Feature: The Devil & Carl Greene

Is he a serial sexual harasser and tyrannical boss, as some of his former employees allege? Or is he the most effective public-housing leader in the history of Philadelphia, as he and his defenders contend? Or could Carl Greene, somehow, be both?

CARL GREENE CAN REALLY TALK. He’s been gone from Philadelphia for a few months now, but on this day a couple of weeks before Christmas, he shows up at his lawyer’s office near City Hall, materializing from his hideout in Maryland. Greene’s a bulky man in a dark gray suit, and at first his hooded eyes and wide mouth seem set in a smirk, as if he’s thinking, What do you want? But Carl Greene needs to talk. He needs to explain what he did for the people of Philadelphia.

“I probably relocated several thousand families in the time I was here. I’m talking four to five thousand families in the city of Philadelphia,” he says. “No one had ever done right by these people before — all community leaders wanted was to take care of themselves and their families. And no one really had the skill and commitment to turn around a mammoth housing authority like this ….”

The words go on, spinning rapidly and easily from Carl Greene, and they can be a little hard to take, at least if the allegations that have emerged about him in the past few months — which have cost him his job as head of the Philadelphia Housing Authority — are true.
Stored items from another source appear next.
| formula | case | method | remark | result |
|---|---|---|---|---|
| gaseous YFCl2 | - | PBE0-D3(BJ) | - | dipole moment 0.65 D; HOMO energy -9.06 eV; calculated HOMO-LUMO gap 6.38 eV; zero-point energy 9.4 kJ/mol; standard entropy at 298 K 340 J/(mol K); harmonic wavenumber of the strongest infrared band 606 cm-1 |
| gaseous HfF(OH)3 | - | PBE0-D3(BJ) | - | dipole moment 3.07 D; HOMO energy -9.16 eV; calculated HOMO-LUMO gap 8.54 eV; zero-point energy 101.8 kJ/mol; standard entropy at 298 K 392 J/(mol K); harmonic wavenumber of the strongest infrared band 4023 cm-1 |
| gaseous Ge(NMe2)2 | name: bis(dimethylamido)germanium | ωB97M-V without VV10//ωB97X-D3(BJ) | - | dipole moment 0.94 D |
| gaseous Os(C7H10)(C6H6) (C7H10 has SMILES CC1=CCCC=C1) | from the crystal with space group P212121, 4 formula units per primitive cell, hypothetical packing copied from the Ru analogue | rev-vdW-DF2 | - | dipole moment 1.42 D; mean Os-C bond length 2.207 Å |
| gaseous PhCN | name: benzonitrile | ωB97M-V without VV10//ωB97X-D3(BJ) | - | dipole moment 4.67 D; mean static electronic polarizability 12.9 Å³ |
| gaseous Sn(tBu)2(S2CNMe2)Cl | from the crystal with space group P21/c, 4 formula units per primitive cell, an ordered model of a disordered crystal | rev-vdW-DF2 | - | dipole moment 6.05 D; mean Sn-Cl bond length 2.476 Å; mean Sn-S bond length 2.673 Å; mean Sn-C bond length 2.230 Å |
| gaseous BMe2(NHtBu) | - | PBE0-D3(BJ) | - | dipole moment 1.33 D; HOMO energy -7.32 eV; calculated HOMO-LUMO gap 7.06 eV; zero-point energy 571.2 kJ/mol; standard entropy at 298 K 422 J/(mol K); harmonic wavenumber of the strongest infrared band 1532 cm-1 |
| gaseous Mo(OSi(OH)3)(CO)2(NO) | - | ωB97X-D3(BJ) | - | dipole moment 3.66 D |
| isolated Fe⁰–W⁰ atom pair | lowest electronic state located, positive if the negative end points away from W | scalar-relativistic r2SCAN | - | dipole moment (0.3 Å apart) -0.90 D; dipole moment (0.35 Å apart) 0.94 D; dipole moment (0.4 Å apart) -2.10 D; dipole moment (0.45 Å apart) -1.13 D; dipole moment (0.5 Å apart) -0.81 D; dipole moment (0.6 Å apart) 0.32 D |
| gaseous Si(OMe)3(SMe) | - | PBE0-D3(BJ) | - | dipole moment 0.83 D; HOMO energy -6.90 eV; calculated HOMO-LUMO gap 6.73 eV; zero-point energy 442.7 kJ/mol; standard entropy at 298 K 500 J/(mol K); harmonic wavenumber of the strongest infrared band 1144 cm-1 |
| gaseous RhCl3 | - | ωB97X-D3(BJ) | a ground state's spin is unsure | dipole moment 2.44 D |
| isolated He⁰–V⁰ atom pair | lowest electronic state located, positive if the negative end points away from V | scalar-relativistic r2SCAN | - | dipole moment (0.25 Å apart) 0.07 D; dipole moment (0.3 Å apart) 0.12 D; dipole moment (0.35 Å apart) 0.24 D; dipole moment (0.4 Å apart) 0.42 D; dipole moment (0.45 Å apart) 0.63 D; dipole moment (0.5 Å apart) 1.69 D |
| gaseous AsH2Ph | name: phenylarsine | ωB97M-V without VV10//ωB97X-D3(BJ) | - | dipole moment 0.91 D |
| gaseous ZnMe2(NHMe2) | name: (dimethylamine)dimethylzinc | ωB97M-V without VV10//ωB97X-D3(BJ) | - | dipole moment 3.79 D |
| an isolated pair of neutral Sr and Ag atoms | lowest electronic state found, positive if the Ag end is positive | scalar-relativistic r2SCAN | - | dipole moment (0.7 Å apart) -5.31 D; dipole moment (0.8 Å apart) -4.58 D; dipole moment (0.9 Å apart) -4.72 D; dipole moment (1 Å apart) -5.19 D; dipole moment (1.1 Å apart) -5.68 D; dipole moment (1.2 Å apart) -6.08 D |
| gaseous [BMe2(OEt)]2 | - | PBE0-D3(BJ) | - | dipole moment 0.00 D; HOMO energy -7.06 eV; calculated HOMO-LUMO gap 6.84 eV; zero-point energy 792.1 kJ/mol; standard entropy at 298 K 517 J/(mol K); harmonic wavenumber of the strongest infrared band 1102 cm-1 |
| gaseous W(C2HF6P)(CO)5 (C2HF6P has SMILES FC(F)(F)PC(F)(F)F) | from the crystal with space group P-1, 2 formula units per primitive cell | rev-vdW-DF2 | - | dipole moment 1.69 D; lowest harmonic wavenumber 4 cm-1; mean W-C bond length 2.045 Å; mean W-P bond length 2.440 Å |
| an isolated pair of neutral Mg and Ar atoms | lowest electronic state found, positive if the Ar end is positive | scalar-relativistic r2SCAN | - | dipole moment (0.9 Å apart) 3.50 D; dipole moment (1 Å apart) 3.54 D; dipole moment (1.1 Å apart) 3.70 D; dipole moment (1.2 Å apart) 3.96 D; dipole moment (1.3 Å apart) 4.21 D; dipole moment (1.4 Å apart) 4.41 D |
| isolated Si⁰–Hg⁰ atom pair | lowest electronic state located, positive if the negative end points away from Hg | scalar-relativistic r2SCAN | - | dipole moment (1.2 Å apart) 0.12 D; dipole moment (1.3 Å apart) 0.43 D; dipole moment (1.4 Å apart) 0.68 D; dipole moment (1.5 Å apart) 0.91 D; dipole moment (1.6 Å apart) 1.11 D; dipole moment (1.8 Å apart) 1.44 D |
| gaseous ZrCl4 | - | PBE0-D3(BJ) | - | dipole moment 0.00 D; HOMO energy -9.71 eV; calculated HOMO-LUMO gap 7.02 eV; zero-point energy 13.0 kJ/mol; standard entropy at 298 K 363 J/(mol K) |
| isolated C⁰–Te⁰ atom pair | lowest electronic state located, positive if the negative end points away from Te | scalar-relativistic r2SCAN | - | dipole moment (0.15 Å apart) -1.57 D; dipole moment (0.2 Å apart) -1.41 D; dipole moment (0.25 Å apart) -1.70 D; dipole moment (0.3 Å apart) -2.07 D; dipole moment (0.35 Å apart) -2.78 D; dipole moment (0.4 Å apart) -3.80 D |
| gaseous Rh(thd)(CO) | name: carbonyl(2,2,6,6-tetramethyl-3,5-heptanedionato)rhodium | ωB97M-V without VV10//ωB97X-D3(BJ) | - | dipole moment 2.79 D |
| isolated Se⁰–Au⁰ atom pair | lowest electronic state located, positive if the negative end points away from Au | scalar-relativistic r2SCAN | - | dipole moment (1.4 Å apart) 1.04 D; dipole moment (1.5 Å apart) 1.30 D; dipole moment (1.6 Å apart) 1.50 D; dipole moment (1.8 Å apart) 1.78 D; dipole moment (2 Å apart) 1.93 D; dipole moment (2.2 Å apart) 1.99 D |
| an isolated pair of neutral O and Re atoms | lowest electronic state found, positive if the Re end is positive | scalar-relativistic r2SCAN | - | dipole moment (0.2 Å apart) -1.37 D; dipole moment (0.25 Å apart) -1.99 D; dipole moment (0.3 Å apart) -2.14 D; dipole moment (0.35 Å apart) -0.25 D; dipole moment (0.4 Å apart) 0.65 D; dipole moment (0.45 Å apart) 0.90 D |
| gaseous [Sr(NH2)2]2 | - | PBE0-D3(BJ) | - | dipole moment 9.40 D; HOMO energy -4.33 eV; calculated HOMO-LUMO gap 3.01 eV; zero-point energy 249.5 kJ/mol; standard entropy at 298 K 480 J/(mol K); harmonic wavenumber of the strongest infrared band 532 cm-1 |
| gaseous W(CH2SiH2CH2SiH2Cl)Cl4 | - | ωB97X-D3(BJ) | - | dipole moment 0.71 D |
| gaseous BH3 | - | ωB97X-D3(BJ) | - | dipole moment 0.00 D |
| gaseous Y(SH)3 | - | PBE0-D3(BJ) | - | dipole moment 0.01 D; HOMO energy -7.59 eV; calculated HOMO-LUMO gap 5.20 eV; zero-point energy 65.8 kJ/mol; standard entropy at 298 K 389 J/(mol K); harmonic wavenumber of the strongest infrared band 340 cm-1 |
| gaseous Ru(cyclo[C(CH2CH2)CHCHCHCHCH])(chd) | chd: 1,3-cyclohexadiene | ωB97X-D3(BJ) | - | dipole moment 2.19 D |
| gaseous SiF3I | name: trifluoroiodosilane | ωB97M-V without VV10//ωB97X-D3(BJ) | - | dipole moment 1.22 D |
| gaseous Ir(MeCp) | name: (methylcyclopentadienyl)iridium | ωB97M-V without VV10//ωB97X-D3(BJ) | - | dipole moment 1.37 D |
| gaseous GeH2(thf) | thf: tetrahydrofuran | PBE0-D3(BJ) | - | dipole moment 4.72 D; HOMO energy -5.73 eV; calculated HOMO-LUMO gap 5.10 eV; zero-point energy 348.1 kJ/mol; standard entropy at 298 K 384 J/(mol K); harmonic wavenumber of the strongest infrared band 1826 cm-1 |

He’s been accused of sexually harassing women who work for him — charges he denies. PHA is being investigated by HUD and Congress for how it spent taxpayer dollars under Greene’s watch. He’s also been accused of throwing lavish parties for himself that employees paid for, and of being a nasty, overly demanding, vindictive boss. These things, too, he says are untrue, and he has initiated a lawsuit against the housing authority board, saying they had no right to fire him last September.

The problem is, there are many PHA staffers, current and ex, willing to tell more stories about Carl Greene. He was the sort of boss you never crossed, they say, for fear you’d come to work and find your desk moved out into the hall, or your salary slashed by $20,000, or that you’d been transferred to some PHA outpost in one of the city’s most dangerous neighborhoods. I heard quite a bit about all those things, too.

Greene is 54 years old, with a large, open face. He was once a promising high-school football player, a linebacker headed for a scholarship. But now his left arm hangs, withered and useless, the result of an injury in a game when he was 17 that severed nerves in his shoulder and changed his life’s direction. Now, as his life is changing again, as he is accused of being a bad man, he has come back today to remind us of all he accomplished.